It might seem anachronistic today to spend time discussing Third World transitions to socialism when virtually all such models have collapsed, and if there is any transition at all, it is back to capitalism. The industrialization policies and the experiences with a mixed economy of Sandinista Nicaragua could be a case in point. Fortunately, the Dutch economist Geske Dijkstra does not fall for the temptation of just describing the Sandinista strategies, with their weaknesses and implications, but also places the whole issue in a wider perspective, that of the feasibility of socialism in the Third World.

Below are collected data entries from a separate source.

{"compound": "Ca2Cu2Te3", "space_group": "C2/m", "method": "r2SCAN meta-GGA", "formation energy from the elements [eV/atom]": -1.10}
{"compound": "ZrIr2Pt", "space_group": "P4/mmm", "system": "(221) facet", "method": "r2SCAN meta-GGA", "surface energy [J/m2]": 2.72}
{"compound": "CaSi2B2O8", "space_group": "P-1", "method": "r2SCAN meta-GGA", "average volume per atom [Å³ per atom]": 8.3, "lab value": "CaSi2B2O8 (Pnma): volume = 10.45 Å³/atom (298 K, diffraction)"}
{"compound": "Hf3TaGaSi", "space_group": "C2", "method": "r2SCAN meta-GGA", "incompressibility [GPa]": 156}
{"compound": "PdCu2Sb2", "space_group": "C2/m", "method": "r²SCAN+rVV10", "net magnetic moment μ [Bohr magnetons per atom]": 0.00}
{"compound": "SiO2", "space_group": "C2", "method": "r²SCAN+rVV10", "formation energy from the elements [eV/atom]": -3.02, "lab value": "SiO2 (crII): formation enthalpy = -910.7 kJ/mol, or -3.1463 eV/atom (298.15 K, crystalline, low-temperature phase)"}
{"compound": "NaFe4N4", "space_group": "I4/m", "system": "double counting: fixed, bands: r2scan, kelvin: 600", "method": "r²SCAN+DMFT at 600 K with a fixed double counting", "magnetic-ion contribution to the states at the poorer edge of the DMFT gap (0 if there is no gap or a wide band sets it) [%]": 0.00}
{"compound": "AgGa2As", "space_group": "P1", "method": "r²SCAN+rVV10", "net magnetic moment μ [Bohr magnetons per atom]": 0.00}
{"compound": "B2O3", "space_group": "P1", "method": "r²SCAN+rVV10", "net magnetic moment μ [Bohr magnetons per atom]": 0.00}
{"compound": "InGa2AlO6", "space_group": "C2/c", "method": "r2SCAN meta-GGA", "calculated density [g/cm3]": 5.70, "decomposition energy ΔEd (compound minus competing phases) [meV/atom]": 19, "atomisation energy per atom [eV/atom]": 5.19}
{"compound": "Sr4CoP3", "space_group": "P2_1/m", "method": "r2SCAN meta-GGA", "largest local moment [μB]": 1.71, "magnetization [T]": 0.00, "ferromagnetic stabilization energy relative to the lowest competing magnetic order [meV per magnetic atom]": -6.9}
{"compound": "Zr2Ge3", "space_group": "Pmmn", "method": "r2SCAN meta-GGA", "average volume per atom [Å³ per atom]": 18.5}
{"compound": "LiGa2SbSe2", "space_group": "I-4m2", "system": "(001) facet", "method": "r²SCAN+rVV10", "surface energy [J/m2]": 0.51}
{"compound": "Pd5C3Bi", "space_group": "P-3", "method": "r2SCAN meta-GGA", "formation energy from the elements [eV/atom]": -0.05}
{"compound": "Bi2IrVTe6", "space_group": "P2_1", "method": "r²SCAN+rVV10", "formation energy from the elements [eV/atom]": -0.30}
{"compound": "TaMo2C2", "space_group": "C2/m", "system": "nonmagnetic calculation", "method": "r2SCAN meta-GGA", "formation energy from the elements [eV/atom]": -0.33}
{"compound": "Co3RhSi2", "space_group": "P4/mmm", "method": "r2SCAN meta-GGA", "calculated density [g/cm3]": 8.16, "decomposition energy ΔEd (compound minus competing phases) [meV/atom]": 147, "atomisation energy per atom [eV/atom]": 5.13, "DOS(EF) [per eV per atom]": 0.65}
{"compound": "HfMo2O5", "space_group": "Pc", "method": "r2SCAN meta-GGA", "remark": "the magnetic order is undecided", "largest local moment [μB]": 0.54, "magnetization [T]": 0.02, "modulus of the electron spin polarization P(EF) [%]": 5, "ferromagnetic stabilization energy relative to the lowest competing magnetic order [meV per magnetic atom]": 0.0}
{"compound": "Sn3SbAs", "space_group": "R-3m", "method": "r²SCAN+rVV10", "average volume per atom [Å³ per atom]": 27.0}
{"compound": "Mn6CoIr", "space_group": "I4/mmm", "method": "r2SCAN meta-GGA", "energy lowering from the most stable collinear to a spiral spin structure [meV per magnetic atom]": 0.0, "spin-spiral rotation angle per unit length [° per nm]": 0, "angle away from parallel or antiparallel alignment for the spiral's nearest rotating spins [deg]": 0.00, "portion of the energy cost of twisting the magnetic order offset by frustrated couplings [%]": 55}
{"compound": "K4Ag3SnF14", "space_group": "R-3m", "method": "HSE06 hybrid DFT", "theoretical smallest valence-to-conduction band separation at the same k-point [eV]": 2.26}
{"compound": "KLiMgTe2", "space_group": "I-4m2", "method": "r²SCAN+rVV10", "average volume per atom [Å³ per atom]": 30.4}
{"compound": "HfTiReAu", "space_group": "P4/nmm", "method": "r2SCAN meta-GGA", "calculated density [g/cm3]": 14.70, "decomposition energy ΔEd (compound minus competing phases) [meV/atom]": 40, "atomisation energy per atom [eV/atom]": 5.99, "DOS(EF) [per eV per atom]": 0.80}
{"compound": "TiMoPt2", "space_group": "Pmma", "method": "r2SCAN meta-GGA", "formation energy from the elements [eV/atom]": -0.68}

Dijkstra discusses in depth the contradictions inherent in any transition model that has the ultimate goal of establishing some kind of alternative socialist model. The most sensitive part of such a strategy is, of course, how to deal with the private sector. Should a “mixed economy” be regarded as a set of short-term tactics or as a long-term strategy? Is industrialization possible in a mixed economy? What are the reactions and expectations of private industrial entrepreneurs in such a situation? These are some of the questions Dijkstra investigated through interviews in Nicaragua in 1984–85. The interviews reveal that the large private industrial producers were willing to maintain production and investment in spite of the obvious threat of eventual nationalization. The failure of the Sandinista project was thus due more to foreign intervention and sabotage than to weaknesses in the Sandinista strategy.
The issue, however, is more complicated than that. Foreign intervention, embargo, and sabotage no doubt played a major role in destabilizing the Sandinista project; but the key issue today is the very definition of socialism—that is, the kind of society to which the transition is supposed to lead. Dijkstra unfortunately seems to take concepts such as central planning and state ownership as self-evident expressions of such a society. Doing so today is highly questionable.
One final observation. As an introduction to a discussion of the role of a mixed economy in the transition to socialism, Dijkstra offers an extensive review of the so-called industrialization debate in the Soviet Union in the 1920s. That debate is indeed fascinating in itself (and has been the subject of books and dissertations ever since), but its relevance is hard to see in the context of a small country like Nicaragua today. In such an introductory chapter, Dijkstra might have discussed experiences much closer at hand, such as socialist Cuba and the short-lived Unidad Popular government in Chile (1970–73). But perhaps that might become the theme of a future book by Geske Dijkstra that we could look forward to.